The recent story about Ken Mehlman, formerly George Bush's campaign manager and one-time chairman of the RNC, announcing that he's gay has caused me to reflect. Some people have doubted his assertion that he didn't know he was gay. I didn't know I was trans - or rather, I knew but I didn't want to know. It was a thought in my mind, never consciously acknowledged, free-floating like some scary shadowy thing in the depths of the ocean. And even though I never made a living out of demonizing GLBT people and denying their human rights, I used to believe a lot of transphobic stuff.

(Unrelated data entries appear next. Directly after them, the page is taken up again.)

Relaxed structures: ZrN on BeTe(001)

The contact is strained to fit the semiconductor's face, in one or more orientations, and the learned potential PET-MAD chose the terminations. DFT then relaxed each cell, with the semiconductor's middle held.

A periodic cell with two interfaces (Be40N48Te45Zr48), relaxed in r2SCAN:
181
Lattice="4.0024 8.0047 0 -8.0047 4.0024 0 -0.0391 -2.8899 40.0033" pbc="T T T"
Te -4.002 2.001 0
Te 0 2.001 0
Te -4.002 6.003 0
Te 0 6.003 0
Te -4.002 10.006 0
Be -2.001 2.001 1.415
Be -6.003 6.003 1.415
Be -2.001 6.003 1.415
Be 2.001 6.003 1.415
Be -2.001 10.006 1.415
Te -6.003 4.002 2.83
Te -2.001 4.002 2.83
Te 2.001 4.002 2.83
Te -2.001 8.005 2.83
Te 2.001 8.005 2.83
Be 0 0 4.245
Be -4.002 4.002 4.245
Be 0 4.002 4.245
Be -4.002 8.005 4.245
Be 0 8.005 4.245
Te -4.007 1.997 5.661
Te 0.002 2.002 5.674
Te -3.999 6.002 5.659
Te -0.007 6.001 5.662
Te -3.995 9.998 5.652
Be -2.012 2.003 7.081
Be -5.987 5.991 7.085
Be -2.01 5.998 7.087
Be 2.009 5.99 7.052
Be -2.003 9.983 7.08
Te -6.006 3.968 8.483
Te -2.009 4.009 8.503
Te 2.038 4.007 8.489
Te -2.006 7.989 8.538
Te 1.986 7.978 8.462
Be -0.027 0 9.867
Be -4.027 3.96 9.919
Be 0.034 3.997 9.877
Be 0.022 7.954 9.919
Be -4.001 8.007 9.974
Te 0.011 2.003 11.218
Te -3.95 1.92 11.322
Te 0.039 5.925 11.346
Te -4.067 5.954 11.355
Te -4.013 10.105 11.37
Zr 1.99 6.106 13.712
Zr -4.017 4.131 14.019
Zr -3.027 1.151 14.08
Zr -0.014 2.109 14.054
Zr -7.049 3.085 14.116
Zr -0.99 5.147 14.093
Zr -5.009 7.076 14.114
N -1.054 0.092 14.188
N -2.008 3.155 14.212
N 1.02 4.122 14.19
N -6.033 5.076 14.234
Zr -2.012 8.129 14.188
N -5.056 2.141 14.309
N -2.969 6.123 14.315
N 0.023 7.157 14.254
N -4.055 9.075 14.28
N -0.015 2.112 16.35
N -4.016 4.12 16.334
N -2.01 8.12 16.339
N -3.017 1.127 16.363
N -7.031 3.109 16.371
N -1 5.122 16.365
N 1.985 6.115 16.415
N -5.016 7.1 16.362
Zr -1.032 0.107 16.483
Zr -5.02 2.127 16.51
Zr -1.999 3.12 16.488
Zr 0.995 4.121 16.484
Zr -6.037 5.108 16.485
Zr -2.999 6.109 16.512
Zr 0.02 7.12 16.486
Zr -4.047 9.112 16.502
Zr -0.014 2.112 18.745
Zr -2.013 8.115 18.743
Zr -3.016 1.117 18.761
Zr -7.019 3.115 18.759
Zr -4.015 4.113 18.783
Zr -1.012 5.115 18.759
Zr 1.988 6.115 18.8
Zr -5.016 7.107 18.759
N -1.016 0.106 18.908
N -5.014 2.113 18.926
N -2.011 3.112 18.908
N 0.988 4.118 18.91
N -6.019 5.115 18.914
N -3.016 6.11 18.925
N -0.003 7.11 18.918
N -4.025 9.123 18.91
N -3.015 1.107 21.082
N -0.016 2.113 21.072
N -7.021 3.102 21.076
N -4.012 4.11 21.075
N -1.013 5.115 21.082
N 1.995 6.112 21.102
N -5.009 7.123 21.072
N -2.019 8.117 21.089
Zr -1.01 0.111 21.242
Zr -5.008 2.111 21.234
Zr -2.014 3.112 21.212
Zr 0.98 4.11 21.239
Zr -3.015 6.113 21.236
Zr -4.012 9.114 21.192
Zr -6.015 5.114 21.25
Zr -0.015 7.113 21.256
Zr -3.01 1.094 23.508
Zr -0.016 2.097 23.49
Zr -7.01 3.077 23.499
Zr -4.01 4.123 23.482
Zr -1.024 5.132 23.506
Zr 1.996 6.1 23.515
Zr -5.018 7.145 23.497
Zr -2.022 8.129 23.52
N -1.007 0.097 23.626
N -5 2.11 23.634
N 0.971 4.111 23.631
N -3.02 6.128 23.63
N -0.013 7.114 23.647
N -4.015 9.115 23.581
N -2.011 3.11 23.661
N -6.017 5.112 23.659
N -0.02 2.065 25.682
N -6.973 3.073 25.734
N -3.999 4.155 25.679
N -5.059 7.149 25.728
N -2.975 1.1 25.776
Zr -6.014 5.111 25.81
N -1.054 5.126 25.772
N 2.002 6.075 25.805
N -2.031 8.153 25.808
Zr -0.982 0.081 25.89
Zr -4.976 2.121 25.909
Zr 0.947 4.1 25.894
Zr -3.045 6.142 25.892
Zr -0.014 7.113 25.94
Zr -2.009 3.111 25.967
Zr -4.018 9.115 26.287
Te -0.127 -0.915 28.644
Te -3.95 7.138 28.641
Te -4.08 3.062 28.662
Te -0.033 3.181 28.656
Te -0.04 7.117 28.781
Be 1.983 3.123 30.048
Be -2.044 -0.919 30.126
Be -6.077 3.1 30.061
Be -2.05 3.12 30.076
Be -2.038 7.147 30.13
Te -6.062 1.136 31.53
Te -2.023 1.118 31.503
Te -6.046 5.116 31.463
Te -2.064 5.113 31.509
Te 1.975 5.088 31.523
Be -4.035 1.126 32.918
Be -0.034 1.118 32.917
Be -4.054 5.113 32.919
Be -0.048 5.1 32.917
Be -4.045 9.116 32.95
Te -0.038 -0.881 34.344
Te -4.043 3.118 34.342
Te -0.038 3.11 34.342
Te -4.045 7.109 34.347
Te -0.039 7.116 34.328
Be -2.04 -0.889 35.758
Be -6.043 3.114 35.758
Be -2.04 3.114 35.758
Be 1.962 3.114 35.758
Be -2.04 7.116 35.758
Te -6.043 1.112 37.173
Te -2.04 1.112 37.173
Te -6.043 5.115 37.173
Te -2.04 5.115 37.173
Te 1.962 5.115 37.173
Be -4.041 1.112 38.588
Be -0.039 1.112 38.588
Be -4.041 5.115 38.588
Be -0.039 5.115 38.588
Be -4.041 9.117 38.588

A periodic cell with two interfaces (Be40N45Te40Zr41), relaxed in r2SCAN:
166
Lattice="4.0024 4.0024 0 -12.0071 8.0047 0 1.2216 -1.7231 36.5377" pbc="T T T"
Te 0 2.001 0
Te -8.005 6.004 0
Te -4.002 6.003 0
Te 0 6.003 0
Te -8.005 10.006 0
Be -2.001 2.001 1.415
Be 2.001 2.001 1.415
Be -6.003 6.003 1.415
Be -2.001 6.003 1.415
Be -6.003 10.006 1.415
Te -6.004 4.002 2.83
Te -2.001 4.002 2.83
Te 2.001 4.002 2.83
Te -10.006 8.005 2.83
Te -6.003 8.005 2.83
Be 0 0 4.245
Be -4.002 4.002 4.245
Be 0 4.002 4.245
Be -8.005 8.005 4.245
Be -4.002 8.005 4.245
Te -4.007 6.02 5.636
Te 0.004 5.996 5.637
Te 0.002 1.993 5.662
Te -7.995 5.991 5.657
Te -7.992 10.011 5.687
Be -2.004 6.103 7.024
Be -2.007 1.972 7.054
Be 1.998 1.959 7.103
Be -5.995 5.975 7.081
Be -5.955 10.02 7.125
Te -2.096 4.026 8.377
Te -6.045 4.011 8.496
Te 1.834 4.021 8.544
Te -6.028 7.943 8.547
Te -10.097 8.002 8.497
Be -4.033 3.971 9.794
Be -8.116 8.127 9.822
Be -0.272 4.296 9.855
Be 2.928 3.915 10.714
Be -4.744 7.498 10.665
N -3.828 3.824 11.382
N -0.625 4.69 11.379
N -3.064 7.016 11.443
N -8.22 8.262 11.434
N -1.49 1.474 11.481
N 1.694 2.651 11.515
N -5.854 6.247 11.464
N -11.514 7.45 11.462
N -5.084 9.055 11.469
Zr -1.989 3.333 12.335
Zr -1.195 6.502 12.335
Zr -9.604 6.922 12.274
Zr -7.218 4.872 12.376
Zr 0.355 1.281 12.459
Zr -4.185 5.618 12.54
Zr -8.637 10.049 12.534
Zr 1.131 4.327 12.613
Zr -6.438 7.876 12.616
N -5.574 4.284 13.848
N -2.396 5.175 13.817
N -3.326 2.118 13.853
N -0.227 2.962 13.881
N -7.792 6.507 13.866
N -9.986 8.722 13.883
N -6.855 9.676 13.893
N 2.909 3.857 13.984
N -4.671 7.393 13.974
Zr -3.758 3.857 15.226
Zr -0.685 4.764 15.231
Zr -2.864 6.977 15.237
Zr -11.319 7.408 15.248
Zr -1.534 1.65 15.272
Zr 1.567 2.515 15.313
Zr -6.01 6.068 15.283
Zr -8.216 8.295 15.279
Zr -5.081 9.205 15.256
N 0.228 1.187 16.577
N 3.374 2.094 16.594
N -1.976 3.427 16.576
N 1.131 4.309 16.579
N -7.324 4.731 16.578
N -4.201 5.635 16.568
N -1.09 6.535 16.577
N -9.555 6.974 16.596
N -6.434 7.87 16.582
Zr 2.015 0.778 17.896
Zr -3.302 2.085 17.871
Zr -0.194 2.996 17.885
Zr 2.946 3.877 17.886
Zr -5.541 4.32 17.864
Zr -2.409 5.202 17.888
Zr -7.742 6.52 17.879
Zr -4.657 7.422 17.863
Zr -6.869 9.648 17.918
N 0.729 -0.584 19.237
N -1.536 1.655 19.226
N 1.589 2.531 19.227
N -3.752 3.893 19.212
N -0.645 4.801 19.208
N -6.02 6.05 19.237
N -2.866 6.979 19.222
N -8.176 8.328 19.235
N -5.102 9.207 19.236
Zr 0.158 1.1 20.624
Zr -1.929 3.495 20.619
Zr 1.048 4.239 20.582
Zr -7.395 4.679 20.571
Zr -0.984 6.557 20.607
Zr -9.504 7.107 20.625
Zr 3.424 2.132 20.658
Zr -4.28 5.62 20.652
Zr -6.43 7.808 20.659
N 2.025 0.858 21.734
N -2.386 5.303 21.675
N -3.208 2.102 21.761
N -6.745 9.681 21.764
N -5.614 4.252 21.908
N -7.788 6.481 21.925
N -0.209 2.895 21.962
N 2.803 3.883 21.958
N -4.662 7.422 22.053
Zr 1.571 2.441 23.048
Zr -2.787 6.814 23.048
Zr -1.72 1.7 23.07
Zr -5.281 9.301 23.109
Zr -6.088 6.032 23.158
Te 1.228 0.129 25.001
Te -2.78 4.299 24.953
Te 1.187 4.246 25.337
Te -6.796 8.141 25.255
Te -6.854 4.352 25.446
Be -0.695 0.253 26.587
Be -4.616 4.302 26.621
Be -0.911 4.323 26.597
Be -8.922 8.282 26.595
Be -4.901 8.284 26.784
Te -0.786 2.285 27.992
Te 3.225 2.269 28.015
Te -0.78 6.3 28.021
Te -8.836 6.314 28.081
Te -4.754 6.259 28.09
Be -2.765 2.265 29.442
Be 1.209 2.297 29.432
Be -6.796 6.276 29.474
Be -2.753 6.297 29.489
Be -6.823 10.286 29.49
Te 1.209 0.295 30.865
Te -6.785 4.287 30.884
Te -2.772 4.272 30.862
Te 1.222 4.281 30.863
Te -6.785 8.279 30.877
Be -0.78 0.278 32.293
Be -4.782 4.28 32.293
Be -0.78 4.28 32.293
Be -8.784 8.283 32.293
Be -4.782 8.283 32.293
Te -0.78 2.279 33.708
Te 3.223 2.279 33.708
Te -8.784 6.282 33.708
Te -4.782 6.282 33.708
Te -0.78 6.282 33.708
Be -2.781 2.279 35.123
Be 1.222 2.279 35.123
Be -6.783 6.282 35.123
Be -2.781 6.282 35.123
Be -6.783 10.284 35.123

Mehlman wants people to "understand" the plight he was in, and I do understand. I know how hard it is to come out. How terrifying it is to come out. I know that he was afraid of losing his livelihood, his friends, and the love of his family. I know that he may even have feared for his life. I can believe that he believed that homosexuality is wrong.
Nor do I envy him for coming out in public. It's not because of the anger and disdain he's gotten from gay people - he deserves that. It's because coming out is a long process. First you admit it to yourself. Then you think about telling other people. Then you actually do start telling people, which is a huge step, but it's not the end. Probably Mehlman will continue to adjust his views.

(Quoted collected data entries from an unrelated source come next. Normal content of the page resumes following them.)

Relaxed surfaces of ZrTi3Fe4CrMn3 (R3m)

Miller indices refer to the conventional cell with roughly a = 5.0 Å, c = 23.5 Å. A slab's termination, or an adsorbate's site, needn't be the most stable one. Unless it was free, the lattice is the bulk crystal's, which may come from another functional.

A (0001) slab (2 Cr, 8 Fe, 6 Mn, 6 Ti and 2 Zr atoms, net moment 22.6 μB), relaxed in r2SCAN with the first 8 atoms held:
24
Lattice="4.9689 0 0 -2.4844 4.3032 0 0 0 29.1613" pbc="T T F"
Ti 2.484 1.434 12.791
Fe 0 0 13.357
Zr 0 2.869 13.816
Fe 1.235 0.713 15.345
Fe 3.734 0.713 15.345
Fe 2.484 2.877 15.345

In fact, the stages of coming out are kind of like the well-known "five stages of grief:" denial, anger, bargaining, depression, acceptance. Maybe they don't go in the same order. Denial comes first, obviously . . . but I'm inclined to think that bargaining is an essential stage, both before and after the official announcement. Mehlman says "I'm gay but I'm still a Republican." That's bargaining. He's trying to compromise with the world, and especially, I suspect, with his personal and professional associates. He's saying "You can still approve of me, I haven't changed all that much!"

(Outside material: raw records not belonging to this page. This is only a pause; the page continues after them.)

O 10.513 9.681 16.525
Hf 3.36 4.556 16.674
O 1.53 3.58 16.816
O 5.65 6.67 17.059
O 6.28 9.253 17.06
Hf 1.356 10.487 17.084
Hf 8.89 2.123 17.421
Hf 6.573 4.855 17.373
O 3.003 6.4 17.427
O 2.561 8.878 17.474
Hf 6.047 0.198 17.556
O 9.548 6.028 17.685
Hf 10.313 7.963 17.77
Hf 4.516 8.184 17.857
O 2.138 0.996 18.108
O 10.411 0.95 18.157
O 4.746 4.263 18.202
O 10.134 3.45 18.473
Hf 0.956 2.496 18.569
O 7.555 3.353 18.568
O 4.681 10.119 18.654
O 7.748 0.676 18.765
O 8.733 8.789 18.819
O 0.241 9.59 18.812
O 7.331 5.96 18.992
O 5.272 1.628 19.118
O 2.247 3.989 19.259
O 0.544 7.12 19.316
Hf 9.022 4.921 19.447
Hf 9.478 10.657 19.611
O 5.466 7.711 19.685
Hf 4.168 3.333 19.954
Hf 7.562 7.779 20.152
Hf 1.66 5.683 20.293
Hf 4.364 0.045 20.369
Hf 7.178 2.058 20.429
O 0.737 2.096 20.545
Hf 1.154 8.845 20.454
O 2.427 10.403 20.481
O 9.081 1.331 20.738
O 10.785 4.79 20.746
O 2.717 7.528 20.684
O 8.941 6.55 20.874
O 3.394 1.732 21.043
O 5.814 3.511 21.023
O 8.406 3.793 21.031
O 3.543 5.045 21.146
O 10.914 10.432 21.148
O 6.204 0.427 21.214
O 8.407 9.602 21.178
Hf 10.169 2.808 21.615
Hf 4.65 7.437 21.569
Hf 1.648 0.768 21.83
O 4.64 9.525 21.783
O 10.988 7.989 22.042
O 6.68 8.075 22.057
O 1.353 5.894 22.343
O 5.736 5.93 22.547
Hf 10.075 6.002 22.533
O 7.43 2.242 22.699
Hf 6.461 10.095 22.7
Hf 9.808 9.775 22.807
O 10.903 1.297 22.901
Hf 6.625 4.096 22.871
O 1.736 9.689 22.94
O 1.784 3.287 22.973
Hf 3.042 4.703 23.121
O 10.288 4.006 23.252
O 3.567 7.254 23.312
O 8.215 5.492 23.371
Hf 1.549 7.691 23.451
O 4.67 3.508 23.618
O 8.904 8.088 23.635
O 8.234 10.77 23.579
O 2.406 0.994 23.737
Hf 7.05 7.088 23.992
O 5.672 0.504 24.166
O 5.989 8.85 24.446
Hf 0.571 2.488 24.499
O 10.971 6.691 24.485
Hf 7.713 1.478 24.624
O 10.789 9.609 24.65
Hf 4.072 1.898 24.818
O 2.471 5.671 24.833
O 7.259 3.603 24.911
Hf 1.861 10.422 24.936
O 9.533 2.044 25.017
Zn 9.169 4.073 24.965
O 5.597 6.091 25.176
O 2.159 8.409 25.256
Hf 3.927 7.148 25.416
O 2.432 2.882 25.609
Hf 9.854 8.061 25.616
O 3.65 0.026 25.734
O 10.998 4.056 25.791
O 8.159 7.036 25.824
O 0.828 0.86 25.989
Hf 5.527 10.16 26.031
Zn 5.949 4.388 26.178
O 7.234 0.354 26.277
O 5.21 2.556 26.294
Hf 1.112 5.628 26.384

And it's true that he's still the same person. It's true that all of us make compromises with society between our desires and what is socially acceptable. Many people, for example, work at jobs they hate when they'd really rather run off to Tahiti and paint naked people. Maybe they compromise by covering their bedroom walls with Gauguin prints. But for GLBT people it's a lot harder to negotiate our social compromise, because until recently everything we want to do, everything we are, was completely forbidden. The answer was always "No!" and there really weren't any valid tradeoffs. In a lot of cases the answer is still no. You can't do that, you can't be that, no sane person would want to do that, you must be sick. But we're trying.
One last note: when I compare coming out to the stages of grief, I'm not saying it's a bad thing. It's just that no one likes change.